◆ **Passage shown**
%%

Percona XtraDB Cluster

Putting a MySQL database server on Ceph storage seems like a moderately good idea. At least with my hardware. When using GlusterFS it was absolutely terrible but even Ceph gives some worrying IO Wait times on my MySQL host.

To remedy the situation when using GlusterFS I installed Percona XtraDB Cluster on three nodes stored using LVM Thin volumes on SSD. Great performance but also problems. wsrep_commit errors were really common when one of the cluster nodes was made of bits of old twig and connected via a not entirely ideal LAN connection. They continued much more rarely in a tighter setup so I didn’t dare put anything other than Zabbix monitoring data on it.

And a good thing too because as of last week I can’t get it back online. Or to put it another way, I don’t have the time or the inclination to go back through Btrfs snapshots, trying to find a combination of perceived states that the cluster will accept. I’ve restored it from a cold start before using the restart-bootstrap start sequence on one node and then letting the others join. But even with editing of grastate.dat files it won’t start.

This is basically what I used to worry about when it came to Ceph. It basically like this:
– Can I have my data now?
– No, can’t give you any data because Partition.
– Oh, the cluster is partitioned?
– Yes.
– Can you discard nodes that are unable to join?
– No, because Partition.

And so on. It was easier to solve split-brain on GlusterFS and that involved editing bitmasks. I understand the whole idea of data reliability and that clustering makes that harder but forcing a node to become a master should always be a fallback.

%%

◆ **To do**
In the post about Percona XtraDB Cluster, list every line of the short back-and-forth exchange that ends with a question mark.

◆ **Recorded data**
%%

Relaxed structures from a DFT study of Mo on W's site at the 1/2⟨111⟩ edge dislocation in W (Im-3m)

They can include metastable forms and reference structures, such as a clean host or a free molecule. Learned potentials proposed many of the starting structures, and made any amorphous part.

The defect in the dipole's cell (MoW608), relaxed in PBEsol with the first 427 atoms held:
609
Lattice="39.8148 0 0 0.4843 31.2347 -2.5757 0 0 7.7272" pbc="T T T"
W 0.711 15.689 -1.291
W 3.355 15.82 -1.294
W 16.659 15.759 -1.286
W 6.01 15.929 -1.294
W 14.012 15.882 -1.284
W 8.679 15.984 -1.291
W 11.351 15.967 -1.287
W 0.592 20.234 -1.29
W 3.272 20.339 -1.292
W 16.762 20.297 -1.286
W 5.967 20.417 -1.292
W 11.377 20.444 -1.288
W 14.076 20.389 -1.286
W 8.672 20.455 -1.29
W 0.388 24.712 -1.285
W 3.152 24.807 -1.289
W 16.925 24.777 -1.291
W 5.909 24.88 -1.291
W 8.663 24.918 -1.29
W 11.415 24.911 -1.289
W 14.168 24.861 -1.289
W 22.781 28.905 -1.29
W 19.92 29.047 -1.291
W 37.164 28.962 -1.287
W 40.011 29.091 -1.287
W 3.028 29.21 -1.289
W 17.08 29.177 -1.29
W 5.849 29.31 -1.29
W 14.257 29.289 -1.29
W 8.653 29.368 -1.291
W 11.45 29.361 -1.29
W 5.374 9.097 -0.057
W 7.901 9.272 -0.063
W 0.574 0.068 -0.001
W 17.627 0.074 -0.002
W 3.426 0.197 -0.001
W 14.772 0.211 -0.003
W 6.273 0.311 -0.003
W 11.928 0.324 0
W 9.102 0.365 -0.002
W 26.237 4.12 -0.001
W 29.012 4.095 0
W 31.789 4.123 0.001
W 23.455 4.192 0
W 34.573 4.195 0
W 20.657 4.295 0.002
W 37.372 4.295 -0.003
W 0.37 4.408 -0.006
W 17.84 4.415 0.005
W 3.21 4.536 -0.01
W 14.991 4.553 0.006
W 6.105 4.687 -0.01
W 12.079 4.715 -0.001
W 9.093 4.819 0
W 23.569 8.638 -0.002
W 26.292 8.576 -0.002
W 29.019 8.553 -0.001
W 31.748 8.574 0.001
W 34.474 8.634 0.002
W 20.855 8.729 0.001
W 37.193 8.722 -0.002
W 18.154 8.838 0.008
W 39.901 8.827 -0.008
W 2.76 8.949 -0.023
W 15.489 8.968 0.026
W 10.375 9.293 0.041
W 18.364 13.384 -0.001
W 39.701 13.363 0
W 2.523 13.502 -0.004
W 15.731 13.528 0.002
W 5.157 13.643 -0.005
W 7.801 13.742 -0.004
W 13.098 13.666 0.002
W 10.452 13.753 0
W 2.43 18.047 -0.005
W 5.097 18.148 -0.005
W 15.82 18.071 0.002
W 7.779 18.21 -0.003
W 10.468 18.217 0
W 13.151 18.166 0.002
W 2.308 22.552 -0.002
W 5.031 22.632 -0.004
W 15.933 22.578 -0.001
W 7.758 22.681 -0.003
W 10.486 22.687 -0.001
W 13.212 22.651 0
W 18.875 26.91 -0.005
W 39.164 26.873 0.003
W 2.158 26.983 0
W 16.072 27.02 -0.002
W 4.952 27.076 -0.002
W 7.733 27.134 -0.003
W 10.508 27.145 -0.002
W 13.285 27.104 -0.001
W 27.611 30.897 -0.001
W 30.434 30.887 0.001
W 24.773 30.992 0
W 33.269 30.965 0
W 21.919 31.124 0
W 36.119 31.087 -0.002
W 38.972 31.217 -0.001
W 12.895 9.13 0.063
W 7.845 6.914 1.249
W 25.276 1.925 1.288
W 28.078 1.872 1.288
W 30.875 1.887 1.288
W 22.458 2.027 1.288
W 33.685 1.962 1.288
W 36.509 2.071 1.286
W 19.623 2.152 1.289
W 39.346 2.193 1.285
W 2.385 2.325 1.284
W 16.77 2.29 1.288
W 13.895 2.44 1.286
W 5.261 2.468 1.286
W 8.141 2.579 1.282
W 11.014 2.568 1.288
W 28.098 6.325 1.287
W 30.85 6.332 1.288
W 22.591 6.436 1.289
W 25.346 6.362 1.287
W 33.605 6.383 1.288
W 19.829 6.534 1.292
W 36.365 6.465 1.286
W 17.058 6.646 1.3
W 39.13 6.564 1.281
W 2.091 6.674 1.271
W 4.908 6.789 1.259
W 14.248 6.765 1.31
W 11.331 6.902 1.325
W 36.219 10.936 1.29
W 20.054 11.022 1.287
W 38.894 11.047 1.287
W 17.401 11.149 1.293
W 1.731 11.175 1.279
W 4.355 11.326 1.27
W 14.775 11.3 1.302
W 6.958 11.479 1.267
W 9.565 11.543 1.288
W 12.173 11.461 1.306
W 1.592 15.734 1.284
W 17.539 15.714 1.289
W 14.896 15.844 1.292
W 4.239 15.86 1.281
W 12.24 15.945 1.29
W 6.899 15.955 1.283
W 9.57 15.986 1.287
W 1.483 20.271 1.284
W 17.653 20.261 1.288
W 4.169 20.369 1.283
W 6.868 20.435 1.285
W 12.278 20.431 1.289
W 14.973 20.361 1.29
W 9.574 20.457 1.287
W 1.309 24.746 1.289
W 17.845 24.745 1.283
W 4.072 24.835 1.286
W 15.086 24.836 1.286
W 6.828 24.898 1.285
W 9.58 24.921 1.286
W 12.332 24.899 1.287
W 35.253 28.87 1.289
W 20.871 29.001 1.285
W 38.115 29.006 1.289
W 1.141 29.131 1.288
W 18.025 29.135 1.285
W 3.97 29.246 1.286
W 6.786 29.336 1.285
W 12.383 29.343 1.285
W 15.196 29.255 1.286
W 9.586 29.374 1.285
W 3.644 8.994 2.544
W 6.228 9.16 2.504
W 8.746 9.3 2.54
W 18.579 0.028 2.575
W 1.525 0.112 2.575
W 4.377 0.238 2.574
W 15.724 0.166 2.573
W 7.218 0.338 2.571
W 12.874 0.291 2.574
W 10.042 0.362 2.574
W 27.163 4.106 2.575
W 29.937 4.099 2.576
W 32.716 4.143 2.576
W 24.384 4.164 2.575
W 35.505 4.226 2.575
W 21.591 4.258 2.577
W 38.308 4.331 2.572
W 1.313 4.449 2.568
W 18.781 4.373 2.579
W 15.946 4.505 2.583
W 4.167 4.583 2.566
W 7.089 4.737 2.574
W 13.058 4.661 2.581
W 10.076 4.81 2.566
W 24.476 8.614 2.573
W 27.2 8.563 2.574
W 29.928 8.555 2.576
W 32.656 8.59 2.577
W 21.758 8.696 2.575
W 35.381 8.661 2.577
W 19.052 8.8 2.581
W 38.098 8.755 2.572
W 0.982 8.865 2.564
W 16.375 8.921 2.593
W 13.754 9.07 2.625
W 11.222 9.255 2.642
W 19.244 13.339 2.574
W 37.936 13.276 2.577
W 0.766 13.408 2.574
W 16.608 13.479 2.577
W 3.401 13.55 2.571
W 13.976 13.623 2.578
W 6.037 13.683 2.571
W 11.336 13.732 2.577
W 8.685 13.758 2.573
W 0.66 17.966 2.572
W 16.705 18.033 2.577
W 3.317 18.084 2.57
W 14.043 18.138 2.578
W 5.99 18.174 2.571
W 8.675 18.219 2.573
W 11.364 18.205 2.576
W 0.498 22.487 2.577
W 16.838 22.548 2.574
W 3.215 22.581 2.572
W 14.12 22.63 2.576
W 5.939 22.653 2.572
W 8.667 22.688 2.573
W 11.395 22.68 2.575
W 19.814 26.871 2.57
W 40.102 26.911 2.577
W 3.09 27.016 2.574
W 17.005 26.986 2.572
W 5.88 27.1 2.573
W 8.658 27.144 2.573
W 11.433 27.137 2.574
W 14.212 27.08 2.574
W 28.553 30.881 2.576
W 31.377 30.904 2.578
W 25.72 30.953 2.575
W 34.218 31.004 2.575
W 22.871 31.078 2.576
W 37.07 31.13 2.574
W 20.015 31.216 2.575
W 3.022 6.712 3.841
W 5.87 6.835 3.829
W 5.223 11.382 3.842
W 7.826 11.514 3.846
W 26.212 1.9 3.864
W 29.01 1.869 3.864
W 31.81 1.906 3.864
W 23.399 1.989 3.863
W 34.625 1.996 3.863
W 20.57 2.109 3.864
W 37.454 2.111 3.861
W 0.48 2.236 3.86
W 17.724 2.243 3.864
W 3.342 2.372 3.86
W 14.856 2.39 3.862
W 6.223 2.512 3.862
W 11.973 2.532 3.86
W 9.099 2.584 3.859
W 26.263 6.345 3.862
W 29.015 6.322 3.863
W 31.768 6.345 3.864
W 23.51 6.408 3.863
W 34.524 6.407 3.863
W 20.75 6.499 3.866
W 37.286 6.497 3.86
W 0.238 6.599 3.854
W 17.984 6.607 3.872
W 15.193 6.724 3.884
W 8.96 6.919 3.85
W 12.319 6.864 3.899
W 20.943 10.983 3.861
W 37.113 10.971 3.865
W 18.283 11.105 3.866
W 39.78 11.088 3.86
W 2.609 11.222 3.852
W 15.648 11.246 3.874
W 13.041 11.413 3.883
W 10.437 11.53 3.874
W 39.646 15.643 3.862
W 18.419 15.668 3.863
W 2.473 15.778 3.858
W 15.778 15.802 3.867
W 5.124 15.897 3.857
W 13.127 15.916 3.867
W 7.788 15.974 3.86
W 10.46 15.981 3.864
W 2.377 20.306 3.859
W 15.868 20.331 3.865
W 5.068 20.395 3.859
W 7.77 20.447 3.861
W 13.178 20.412 3.865
W 10.476 20.453 3.863
W 18.767 24.71 3.857
W 39.28 24.678 3.868
W 2.231 24.778 3.863
W 16.005 24.808 3.861
W 4.99 24.859 3.861
W 7.746 24.911 3.861
W 10.498 24.919 3.862
W 13.25 24.882 3.862
W 36.209 28.917 3.865
W 21.824 28.954 3.861
W 39.063 29.049 3.864
W 18.971 29.092 3.86
W 2.086 29.171 3.863
W 16.137 29.217 3.861
W 4.91 29.28 3.861
W 13.319 29.319 3.861
W 7.72 29.356 3.861
W 10.518 29.371 3.861
W 16.676 0.12 5.149
W 5.325 0.277 5.149
W 13.822 0.253 5.149
W 8.161 0.356 5.148
W 36.438 4.259 5.149
W 39.246 4.369 5.146
W 2.259 4.491 5.142
W 5.133 4.634 5.141
W 11.078 4.768 5.137
W 25.384 8.593 5.149
W 39.001 8.79 5.146
W 1.873 8.905 5.135
W 4.513 9.043 5.108
W 7.064 9.223 5.073
W 20.125 13.295 5.148
W 1.645 13.455 5.149
W 4.278 13.598 5.146
W 6.918 13.717 5.147
W 1.544 18.008 5.147
W 4.206 18.118 5.146
W 6.884 18.195 5.147
W 17.742 22.515 5.148
W 4.122 22.608 5.147
W 6.848 22.669 5.148
W 17.939 26.949 5.147
W 6.806 27.119 5.148
W 9.583 27.148 5.149
W 15.141 27.052 5.149
W 39.438 0.025 5.15
W 2.475 0.155 5.151
W 10.984 0.347 5.151
W 25.311 4.14 5.151
W 28.088 4.098 5.151
W 30.863 4.108 5.152
W 22.524 4.224 5.152
W 33.644 4.167 5.151
W 19.72 4.334 5.154
W 16.896 4.459 5.158
W 14.028 4.606 5.156
W 8.095 4.783 5.159
W 28.11 8.556 5.15
W 30.838 8.562 5.152
W 33.565 8.611 5.153
W 22.663 8.666 5.15
W 36.287 8.69 5.151
W 19.952 8.763 5.154
W 17.263 8.878 5.163
W 14.616 9.017 5.187
W 12.057 9.2 5.225
W 9.556 9.3 5.156
W 38.819 13.319 5.152
W 17.486 13.431 5.151
W 14.854 13.577 5.154
W 12.218 13.703 5.154
W 9.568 13.762 5.15
W 17.589 17.992 5.153
W 14.932 18.106 5.154
W 9.572 18.221 5.15
W 12.259 18.189 5.153
W 1.403 22.52 5.151
W 15.027 22.606 5.151
W 9.577 22.69 5.15
W 12.304 22.668 5.151
W 38.225 26.834 5.155
W 1.223 26.947 5.152
W 4.022 27.047 5.15
W 12.358 27.123 5.15
W 26.667 30.92 5.15
W 29.493 30.878 5.151
W 32.322 30.931 5.152
W 23.822 31.034 5.152
W 35.168 31.045 5.15
W 20.968 31.17 5.151
W 38.021 31.173 5.15
W 27.145 1.883 6.44
W 29.943 1.875 6.44
W 32.746 1.932 6.439
W 24.338 1.955 6.439
W 35.567 2.032 6.438
W 21.515 2.067 6.44
W 18.675 2.197 6.44
W 38.399 2.151 6.436
W 1.431 2.28 6.436
W 15.814 2.339 6.439
W 4.301 2.42 6.437
W 12.933 2.49 6.436
W 7.182 2.55 6.436
W 10.057 2.582 6.439
W 27.181 6.332 6.438
W 29.933 6.325 6.439
W 24.428 6.383 6.439
W 32.686 6.362 6.44
W 35.444 6.435 6.438
W 21.671 6.467 6.441
W 38.208 6.53 6.435
W 1.163 6.636 6.426
W 18.907 6.569 6.446
W 3.961 6.749 6.413
W 6.849 6.882 6.393
W 21.835 10.947 6.436
W 38.005 11.008 6.439
W 0.849 11.131 6.433
W 19.167 11.063 6.44
W 16.523 11.196 6.447
W 3.483 11.273 6.424
W 6.089 11.435 6.417
W 8.694 11.537 6.429
W 16.128 6.685 6.456
W 13.293 6.811 6.466
W 10.273 6.922 6.451
W 13.906 11.357 6.457
W 11.304 11.501 6.455
W 19.299 15.622 -1.289
W 27.294 19.742 -1.305
W 29.901 19.706 -1.282
W 32.506 19.806 -1.268
W 24.692 19.887 -1.308
W 22.075 20.048 -1.298
W 35.113 19.968 -1.274
W 37.747 20.111 -1.284
W 19.43 20.181 -1.29
W 28.317 24.319 -1.303
W 25.302 24.432 -1.316
W 34.633 24.492 -1.264
W 22.468 24.558 -1.306
W 37.432 24.605 -1.277
W 19.689 24.674 -1.296
W 28.538 28.661 -1.289
W 31.412 28.692 -1.287
W 25.662 28.754 -1.286
W 34.294 28.821 -1.287
W 31.742 24.36 -1.243
W 26.542 22.044 -0.077
W 29.024 13.022 -0.001
W 31.712 13.048 0.002
W 23.664 13.138 -0.005
W 26.338 13.056 -0.004
W 34.39 13.124 0.003
W 37.052 13.235 0.002
W 21.007 13.252 -0.003
W 26.38 17.541 -0.004
W 29.028 17.482 -0.001
W 31.678 17.526 0.003
W 34.318 17.644 0.003
W 23.743 17.668 -0.005
W 21.112 17.813 -0.002
W 36.951 17.787 0.001
W 18.472 17.949 0.001
W 39.592 17.923 -0.002
W 29.043 21.941 -0.008
W 23.982 22.227 -0.038
W 34.083 22.198 0.042
W 36.723 22.336 0.015
W 21.335 22.366 -0.014
W 18.645 22.48 -0.005
W 39.41 22.451 0.004
W 27.517 26.476 0.012
W 30.498 26.458 -0.009
W 24.567 26.638 -0.006
W 33.461 26.606 0.008
W 21.7 26.784 -0.008
W 36.336 26.75 0.008
W 31.534 22.018 0.078
W 25.418 10.832 1.284
W 28.12 10.79 1.286
W 30.826 10.796 1.288
W 33.528 10.848 1.29
W 22.728 10.913 1.284
W 25.469 15.328 1.282
W 28.136 15.263 1.285
W 30.807 15.27 1.29
W 33.472 15.346 1.293
W 22.818 15.442 1.282
W 36.123 15.464 1.291
W 20.178 15.576 1.286
W 38.765 15.598 1.288
W 28.162 19.714 1.278
W 30.771 19.727 1.302
W 25.558 19.831 1.268
W 33.373 19.859 1.308
W 22.95 19.998 1.275
W 35.987 20.019 1.298
W 20.314 20.139 1.283
W 38.631 20.153 1.29
W 29.621 24.322 1.301
W 26.277 24.381 1.251
W 32.724 24.406 1.321
W 23.403 24.519 1.266
W 35.572 24.53 1.308
W 20.612 24.637 1.277
W 38.357 24.642 1.296
W 26.622 28.712 1.289
W 29.496 28.658 1.291
W 32.372 28.729 1.287
W 23.739 28.854 1.287
W 27.375 21.991 2.506
W 24.845 22.173 2.525
W 27.232 13.038 2.573
W 29.92 13.024 2.576
W 24.554 13.106 2.571
W 32.606 13.068 2.578
W 21.891 13.212 2.572
W 35.279 13.158 2.579
W 27.261 17.511 2.572
W 29.91 17.487 2.578
W 24.621 17.621 2.572
W 32.558 17.56 2.579
W 35.195 17.691 2.579
W 21.989 17.766 2.573
W 37.83 17.833 2.576
W 19.353 17.905 2.576
W 29.851 21.938 2.611
W 32.368 22.08 2.647
W 34.952 22.247 2.606
W 22.223 22.322 2.557
W 19.545 22.444 2.569
W 37.613 22.376 2.586
W 28.518 26.434 2.584
W 31.504 26.504 2.575
W 25.537 26.583 2.569
W 22.65 26.739 2.567
W 34.427 26.658 2.584
W 37.282 26.793 2.582
W 26.433 19.782 3.843
W 23.826 19.944 3.848
W 27.263 24.341 3.826
W 24.347 24.479 3.84
W 21.538 24.598 3.849
W 26.318 10.813 3.861
W 29.022 10.787 3.863
W 31.727 10.808 3.865
W 23.623 10.882 3.86
W 34.426 10.874 3.866
W 26.357 15.299 3.859
W 29.026 15.258 3.862
W 31.697 15.288 3.867
W 23.701 15.401 3.858
W 34.357 15.382 3.868
W 21.058 15.531 3.86
W 37.004 15.508 3.866
Mo 29.032 19.699 3.861
W 31.631 19.762 3.883
W 34.238 19.915 3.88
W 21.197 20.095 3.857
W 36.864 20.066 3.871
W 18.543 20.222 3.863
W 39.517 20.194 3.863
W 30.746 24.328 3.897
W 33.686 24.452 3.891
W 36.504 24.568 3.879
W 27.58 28.676 3.862
W 30.454 28.663 3.868
W 24.7 28.804 3.864
W 33.333 28.774 3.864
W 28.128 13.027 5.149
W 25.445 13.078 5.147
W 22.777 13.173 5.147
W 28.146 17.493 5.148
W 25.501 17.579 5.146
W 22.867 17.716 5.147
W 28.225 21.946 5.104
W 25.706 22.113 5.086
W 23.109 22.276 5.124
W 20.443 22.405 5.142
W 23.604 26.691 5.143
W 20.755 26.829 5.145
W 30.817 13.033 5.153
W 33.499 13.094 5.154
W 36.166 13.195 5.154
W 30.795 17.5 5.153
W 33.438 17.599 5.154
W 36.073 17.739 5.154
W 20.233 17.86 5.151
W 38.71 17.879 5.15
W 30.698 21.971 5.214
W 33.223 22.143 5.208
W 35.836 22.293 5.172
W 38.51 22.415 5.158
W 29.501 26.423 5.15
W 26.515 26.529 5.151
W 32.488 26.554 5.16
W 35.384 26.706 5.16
W 27.218 10.799 6.437
W 29.924 10.789 6.439
W 32.628 10.826 6.441
W 24.52 10.855 6.435
W 35.323 10.904 6.442
W 27.246 15.278 6.435
W 29.917 15.259 6.44
W 32.586 15.313 6.444
W 24.584 15.363 6.433
W 35.241 15.422 6.443
W 21.938 15.486 6.435
W 37.885 15.553 6.44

%%

◆ **Your response**
- Can I have my data now?
- Oh, the cluster is partitioned?
- Can you discard nodes that are unable to join?